Task brief
According to the text on coffee growing in Australia, what award did surveyor James Warner receive in 1861 for the coffee beans from his garden at Kangaroo Point?

Text provided
§
The Spots of Ground that we have cultivated for Gardens, have brought forth most of the Seeds that we put in soon after our Arrival here, and besides the common culinary Plants, Indigo, Coffee, Ginger, Castor Nut Oranges, Lemons, & Limes, Firs & Oaks, have vegitated from Seed, but whether from any unfriendly, deleterious Quality of the Soil or the Season, nothing seems to flourish vigorously long, but they shoot up suddenly after being put in the Ground, look green & luxuriant for a little Time, blossom early, fructify slowly & weakly, and ripen before they come to their proper Size. Indeed, many of the Plants wither long ere they arrive at these Periods of Growth.

Some early settlers continued the attempts to grow coffee. One Vernicourt de Lamb, meeting an untimely end during a Government dance, was buried according to his wishes among the coffee trees he had successfully cultivated at Castle Hill. Coffee was selling at 13 cents a pound in 1804 and continued to be imported through the first half of the 19th century. By the middle of the century, coffee stalls were operating from hawkers’ carts in many towns and cities.

Coffee growers in Northern New South Wales and Queensland were more successful. In 1861, surveyor James Warner received a silver medal at the London International Exhibition for coffee beans grown in his garden at Kangaroo Point in Brisbane. In 1879 coffee was reported growing near Gympie. The following year coffee was included in a “collection of economic plants contributed by the Acclimatisation Society of Queensland” which won a gold medal at the International Agricultural Show in Sydney. The Sydney Morning Herald reported that “The samples of coffee, beans, and tea show that both can be grown in Queensland, but their production is not yet a prominent industry”.

Coffee plantations were subsequently established in various parts of Queensland, particularly on the Atherton Tablelands, near Mackay, at Buderim and at Bingil Bay. By 1893, there was interest in coffee growing in the northern rivers area of New South Wales, although cultivation was still experimental.  The coffee they planted was of the Arabica variety. By 1899, some 46 coffee growers were established in the Cairns region, of whom 29 attended the inaugural meeting of the Cairns Coffee Growers Association.

The fledgling industry soon encountered problems. Initially, planters used Kanaka (South Sea Islander) labour to tend and harvest their coffee crops. However, the ‘sugar slave’ system that had existed in Queensland since 1863 was coming to an end and, with the introduction of the ‘White Australia’ policy in 1901, it became impossible to rely on a cheap labour supply.

The climate also took its toll. Some of the higher plantations were blighted by frost, there were droughts, and a series of cyclones also damaged plantations. A tsunami that hit Mackay and Bowen in 1918 caused utter devastation as a 40ft (12-metre) wall of water rolled over the coast. Transport was also an issue. With the advent of World War I, coastal trading ships were co-opted for military purposes. It may also be that the sugar industry proved more attractive to growers.

All these factors led to the decline of the industry in Queensland, although Government support in selling the coffee growers’ crop was offered in 1920. At this time, Australia was importing around 116 tons of raw and kiln-dried coffee as well as about 86.5 tons of coffee and chicory roasted and ground or in liquid form. With the local industry dormant for nearly 100 years, imports continued to account for most of our coffee consumption.  A resurgence in interest began in the 1980s, with the Mareeba/Atherton region now producing most of Australia’s annual harvest.
§
Dataset excerpt
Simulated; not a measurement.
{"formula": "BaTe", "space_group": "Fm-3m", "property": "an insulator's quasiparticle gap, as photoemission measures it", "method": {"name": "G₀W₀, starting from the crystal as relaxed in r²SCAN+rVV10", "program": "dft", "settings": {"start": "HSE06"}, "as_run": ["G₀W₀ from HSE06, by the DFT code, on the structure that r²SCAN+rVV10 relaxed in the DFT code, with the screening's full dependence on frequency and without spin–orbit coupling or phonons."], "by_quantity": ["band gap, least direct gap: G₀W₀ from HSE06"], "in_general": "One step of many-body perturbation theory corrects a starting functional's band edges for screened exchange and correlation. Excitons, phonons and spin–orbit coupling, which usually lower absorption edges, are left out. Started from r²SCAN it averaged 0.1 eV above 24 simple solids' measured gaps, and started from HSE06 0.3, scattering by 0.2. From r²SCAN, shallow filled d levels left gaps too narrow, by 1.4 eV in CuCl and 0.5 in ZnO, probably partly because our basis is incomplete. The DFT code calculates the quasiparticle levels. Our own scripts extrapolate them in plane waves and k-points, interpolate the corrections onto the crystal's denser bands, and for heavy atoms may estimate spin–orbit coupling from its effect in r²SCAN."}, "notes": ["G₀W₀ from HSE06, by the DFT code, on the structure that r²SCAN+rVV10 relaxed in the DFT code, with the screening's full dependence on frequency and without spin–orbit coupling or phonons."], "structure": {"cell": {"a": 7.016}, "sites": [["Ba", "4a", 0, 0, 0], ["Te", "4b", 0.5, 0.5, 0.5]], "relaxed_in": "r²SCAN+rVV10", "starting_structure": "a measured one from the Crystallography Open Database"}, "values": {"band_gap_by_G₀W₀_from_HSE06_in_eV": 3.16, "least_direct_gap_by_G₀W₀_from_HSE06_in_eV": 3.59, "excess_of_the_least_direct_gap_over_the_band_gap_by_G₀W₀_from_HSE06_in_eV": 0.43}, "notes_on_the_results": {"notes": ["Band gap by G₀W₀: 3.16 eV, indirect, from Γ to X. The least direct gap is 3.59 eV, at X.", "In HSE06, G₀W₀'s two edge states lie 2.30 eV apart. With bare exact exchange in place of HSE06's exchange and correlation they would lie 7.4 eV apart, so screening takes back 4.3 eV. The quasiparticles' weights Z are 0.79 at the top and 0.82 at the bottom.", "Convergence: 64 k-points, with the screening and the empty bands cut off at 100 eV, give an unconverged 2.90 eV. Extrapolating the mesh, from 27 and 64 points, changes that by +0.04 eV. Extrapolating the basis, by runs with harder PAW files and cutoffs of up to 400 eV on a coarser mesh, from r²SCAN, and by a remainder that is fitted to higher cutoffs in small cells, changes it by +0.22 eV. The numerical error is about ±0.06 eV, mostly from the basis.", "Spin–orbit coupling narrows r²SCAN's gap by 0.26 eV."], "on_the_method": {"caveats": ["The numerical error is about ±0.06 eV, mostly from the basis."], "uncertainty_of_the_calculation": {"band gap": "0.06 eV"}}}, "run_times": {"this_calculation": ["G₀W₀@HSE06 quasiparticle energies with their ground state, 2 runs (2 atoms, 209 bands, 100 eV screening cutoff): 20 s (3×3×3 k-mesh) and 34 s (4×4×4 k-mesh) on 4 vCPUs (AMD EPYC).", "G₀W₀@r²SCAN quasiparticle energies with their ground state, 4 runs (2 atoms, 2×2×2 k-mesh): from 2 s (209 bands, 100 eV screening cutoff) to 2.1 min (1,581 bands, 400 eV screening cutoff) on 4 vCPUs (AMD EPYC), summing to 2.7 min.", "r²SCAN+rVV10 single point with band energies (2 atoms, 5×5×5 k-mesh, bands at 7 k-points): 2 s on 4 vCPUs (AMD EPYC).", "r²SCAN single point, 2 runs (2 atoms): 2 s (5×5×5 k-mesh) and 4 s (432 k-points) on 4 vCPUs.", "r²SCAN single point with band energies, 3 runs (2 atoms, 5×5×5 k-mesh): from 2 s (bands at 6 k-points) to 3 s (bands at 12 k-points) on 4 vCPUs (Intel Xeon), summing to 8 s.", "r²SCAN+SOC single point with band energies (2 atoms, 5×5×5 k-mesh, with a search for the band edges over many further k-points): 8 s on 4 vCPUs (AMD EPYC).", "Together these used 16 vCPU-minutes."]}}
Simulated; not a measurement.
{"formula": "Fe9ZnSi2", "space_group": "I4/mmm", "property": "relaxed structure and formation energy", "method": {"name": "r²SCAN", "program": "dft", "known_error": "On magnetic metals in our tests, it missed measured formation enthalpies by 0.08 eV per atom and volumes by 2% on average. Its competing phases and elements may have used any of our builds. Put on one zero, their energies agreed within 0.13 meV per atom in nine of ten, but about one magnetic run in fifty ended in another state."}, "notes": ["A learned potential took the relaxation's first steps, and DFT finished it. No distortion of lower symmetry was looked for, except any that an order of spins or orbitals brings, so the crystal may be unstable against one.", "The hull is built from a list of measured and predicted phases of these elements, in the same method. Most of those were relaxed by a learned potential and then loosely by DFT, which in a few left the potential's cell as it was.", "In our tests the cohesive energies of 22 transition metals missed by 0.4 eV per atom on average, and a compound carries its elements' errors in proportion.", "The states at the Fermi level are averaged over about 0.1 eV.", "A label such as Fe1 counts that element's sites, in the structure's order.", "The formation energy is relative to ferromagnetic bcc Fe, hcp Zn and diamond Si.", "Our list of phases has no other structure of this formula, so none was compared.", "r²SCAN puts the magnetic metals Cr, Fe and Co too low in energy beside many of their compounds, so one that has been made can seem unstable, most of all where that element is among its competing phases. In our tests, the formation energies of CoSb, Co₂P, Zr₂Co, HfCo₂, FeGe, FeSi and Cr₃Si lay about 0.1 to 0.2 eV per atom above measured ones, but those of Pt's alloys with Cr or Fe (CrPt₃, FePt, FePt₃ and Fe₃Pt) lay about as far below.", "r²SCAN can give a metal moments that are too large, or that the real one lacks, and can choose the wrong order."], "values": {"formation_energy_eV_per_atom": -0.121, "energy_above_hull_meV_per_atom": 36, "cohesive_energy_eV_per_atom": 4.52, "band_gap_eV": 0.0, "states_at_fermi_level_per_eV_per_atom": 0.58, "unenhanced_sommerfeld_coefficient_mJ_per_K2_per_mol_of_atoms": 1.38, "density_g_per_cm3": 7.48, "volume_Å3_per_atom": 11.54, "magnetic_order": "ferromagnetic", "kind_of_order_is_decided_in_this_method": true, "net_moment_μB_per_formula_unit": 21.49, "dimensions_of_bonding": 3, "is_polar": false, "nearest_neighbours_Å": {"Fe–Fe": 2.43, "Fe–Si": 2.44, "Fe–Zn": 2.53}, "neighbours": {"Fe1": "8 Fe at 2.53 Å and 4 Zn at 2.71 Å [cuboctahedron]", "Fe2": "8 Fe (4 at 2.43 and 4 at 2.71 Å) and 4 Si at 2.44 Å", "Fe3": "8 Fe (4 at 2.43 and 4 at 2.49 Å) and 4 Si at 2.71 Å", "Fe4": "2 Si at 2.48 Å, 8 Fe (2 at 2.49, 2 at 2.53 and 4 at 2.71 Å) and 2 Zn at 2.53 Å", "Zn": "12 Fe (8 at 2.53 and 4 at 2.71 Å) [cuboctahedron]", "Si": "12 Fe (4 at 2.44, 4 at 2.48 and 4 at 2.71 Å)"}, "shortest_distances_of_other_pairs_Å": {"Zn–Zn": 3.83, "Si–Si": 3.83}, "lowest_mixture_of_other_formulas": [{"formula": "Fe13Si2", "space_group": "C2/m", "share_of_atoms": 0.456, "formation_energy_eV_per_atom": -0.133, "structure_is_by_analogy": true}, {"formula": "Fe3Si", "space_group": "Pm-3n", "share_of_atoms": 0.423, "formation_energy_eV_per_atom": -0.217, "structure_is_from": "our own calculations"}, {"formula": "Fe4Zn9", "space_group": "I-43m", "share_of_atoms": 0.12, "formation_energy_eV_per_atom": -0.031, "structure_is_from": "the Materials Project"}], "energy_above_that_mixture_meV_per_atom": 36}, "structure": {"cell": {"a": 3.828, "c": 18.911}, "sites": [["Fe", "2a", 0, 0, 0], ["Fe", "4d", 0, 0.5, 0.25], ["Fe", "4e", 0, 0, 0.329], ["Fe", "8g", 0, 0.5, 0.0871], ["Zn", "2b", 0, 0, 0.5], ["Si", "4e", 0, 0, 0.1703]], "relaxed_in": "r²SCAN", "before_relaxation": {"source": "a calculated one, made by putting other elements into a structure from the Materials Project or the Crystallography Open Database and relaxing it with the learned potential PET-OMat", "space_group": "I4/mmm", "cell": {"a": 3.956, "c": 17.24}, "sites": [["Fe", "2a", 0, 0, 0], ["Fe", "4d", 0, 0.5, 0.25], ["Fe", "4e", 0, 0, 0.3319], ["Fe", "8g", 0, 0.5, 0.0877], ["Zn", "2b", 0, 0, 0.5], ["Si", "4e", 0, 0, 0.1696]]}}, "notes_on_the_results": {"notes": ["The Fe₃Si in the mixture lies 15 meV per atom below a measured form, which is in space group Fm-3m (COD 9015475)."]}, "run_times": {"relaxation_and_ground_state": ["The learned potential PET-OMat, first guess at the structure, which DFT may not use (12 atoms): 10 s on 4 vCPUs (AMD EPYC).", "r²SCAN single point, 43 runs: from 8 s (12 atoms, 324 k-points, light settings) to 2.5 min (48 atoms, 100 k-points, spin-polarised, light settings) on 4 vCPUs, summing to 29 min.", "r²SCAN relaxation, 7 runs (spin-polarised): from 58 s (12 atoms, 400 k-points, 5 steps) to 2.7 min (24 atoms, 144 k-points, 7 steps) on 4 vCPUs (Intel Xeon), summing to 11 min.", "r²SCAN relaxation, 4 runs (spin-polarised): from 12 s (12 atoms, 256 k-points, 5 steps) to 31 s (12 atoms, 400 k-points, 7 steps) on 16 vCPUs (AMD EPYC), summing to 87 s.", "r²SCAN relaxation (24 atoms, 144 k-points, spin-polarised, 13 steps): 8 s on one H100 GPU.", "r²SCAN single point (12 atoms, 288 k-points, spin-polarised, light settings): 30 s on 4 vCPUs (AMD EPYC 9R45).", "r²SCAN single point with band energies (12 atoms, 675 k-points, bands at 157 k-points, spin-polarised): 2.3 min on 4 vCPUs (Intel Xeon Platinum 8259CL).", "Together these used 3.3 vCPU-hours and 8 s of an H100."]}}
§
Response area
A silver medal at the London International Exhibition.